Abstract: A soliton is a strongly stable, nonlinear, self-reinforcing, localised wave packet that propagates freely at a constant speed and keeps its shape even after colliding with other similar localised wave packets. Its exceptional stability arises from the balanced cancellation of nonlinear and dispersive effects in the medium. In engineering, a soliton wave is a self-reinforcing solitary wave packet that keeps its shape as it travels at a steady speed. It results from the medium's non-linear and dispersive effects cancelling each other out. Many systems exhibit dispersive effects, in which the wave frequency controls the wave's speed of propagation.

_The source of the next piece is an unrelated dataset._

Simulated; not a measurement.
{"formula": "BaCrO4", "space_group": "Pnma", "property": "relaxed structure and ground state", "method": {"name": "RPBE", "program": "dft", "in_general": "The crystal is relaxed with density functional theory in a plane-wave PAW code, using RPBE, a GGA functional, with spin. DFT starts from a learned potential's guess (PET-MAD or PET-OMat) where that lies near the starting structure, and from the starting structure too where the guess goes far. A few collinear magnetic orders are tried wherever a moment survives, and the relaxation keeps the starting symmetry unless such an order lowers it. All this is at 0 K, for perfectly ordered crystals, without zero-point energy, spin–orbit coupling, a Hubbard U or long-range dispersion forces."}, "values": {"volume_Å3_per_atom": 17.15, "density_g_per_cm3": 4.09, "formation_energy_eV_per_atom": -2.332, "band_gap_eV": 2.89, "least_direct_gap_eV": 2.92, "magnetic_order": "none"}, "structure": {"cell": {"a": 9.234, "b": 5.894, "c": 7.564}, "sites": [["Ba", "4c", 0.1822, 0.25, 0.1557], ["Cr", "4c", 0.0563, 0.25, 0.687], ["O", "4c", 0.1805, 0.25, 0.5298], ["O", "4c", 0.3917, 0.25, 0.8966], ["O", "8d", 0.0774, 0.0188, 0.8128]], "relaxed_in": "RPBE", "starting_structure": "a calculated one from the Materials Project", "before_relaxation": {"space_group": "Pnma", "cell": {"a": 9.153, "b": 5.537, "c": 7.364}, "sites": [["Ba", "4c", 0.1839, 0.25, 0.1549], ["Cr", "4c", 0.0573, 0.25, 0.6943], ["O", "4c", 0.1804, 0.25, 0.5324], ["O", "4c", 0.3895, 0.25, 0.8832], ["O", "8d", 0.0817, 0.0083, 0.8226]]}}, "notes_on_the_results": {"notes": ["Relaxed BaCrO₄: space group Pnma, 24 atoms in the primitive cell, 17.15 Å³ per atom, 4.09 g/cm³", "Neighbours: Ba has 10 O at 2.75 to 3.35 Å [2 more O at 3.53 Å]. Cr has 4 O (2 at 1.65 and 2 at 1.67 Å) [CrO₄ tetrahedron]. O1 has 1 Cr at 1.65 Å and 3 Ba (1 at 2.83 and 2 at 3.35 Å). O2 has 1 Cr at 1.65 Å and 1 Ba at 2.75 Å. O3 has 1 Cr at 1.67 Å and 3 Ba (1 at 2.88, 1 at 2.97 and 1 at 3.09 Å). The shortest Ba–Cr distance is 3.73 Å.", "Formation energy: −2.332 eV per atom, from bcc Ba (space group Im-3m), antiferromagnetic bcc Cr (space group Im-3m) and O₂ molecules.", "Magnetism: no moments survive from a start with parallel spins.", "Band gap (RPBE): 2.89 eV, indirect, from the zone-boundary point k = (0.5, 0, 0.5) to Γ. The least direct gap is 2.92 eV, at a point near k = (0, 0, 0.32). Here k is in the reciprocal axes of the conventional cell."]}, "run_times": {"this_calculation": ["RPBE single point, 2 runs (24 atoms): 23 s (96 k-points) and 50 s (24 k-points, spin-polarised) on 4 vCPUs (Intel Xeon).", "RPBE relaxation (24 atoms, 24 k-points, 8 steps): 85 s on 4 vCPUs (Intel Xeon).", "RPBE single point with band energies (24 atoms, 24 k-points, bands at 58 k-points): 8 s on 16 vCPUs (AMD EPYC).", "RPBE single point with band energies (24 atoms, 24 k-points, bands at 28 k-points): 28 s on 4 vCPUs (Intel Xeon).", "Together these used 15 vCPU-minutes."]}}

It was then demonstrated that soliton solutions provide stable solutions for a wide class of dispersive partial differential equations that are weakly nonlinear and describe physical systems. Solitons are preferred for high-speed, longdistance transmissions because of their self-restoring characteristics. Given that transmission speeds over longer distances are now close to 40 Gbit per second, the strain on networks is rapidly approaching a critical threshold. Solitons may provide interesting alternatives in the future. Non-linear wave equations that describe how waves propagate in specific physical systems are solved to get soliton solutions. These waves appear as solutions in mathematical models of various systems, such as optical wave-guides, crystal lattice vibrations, and water waves.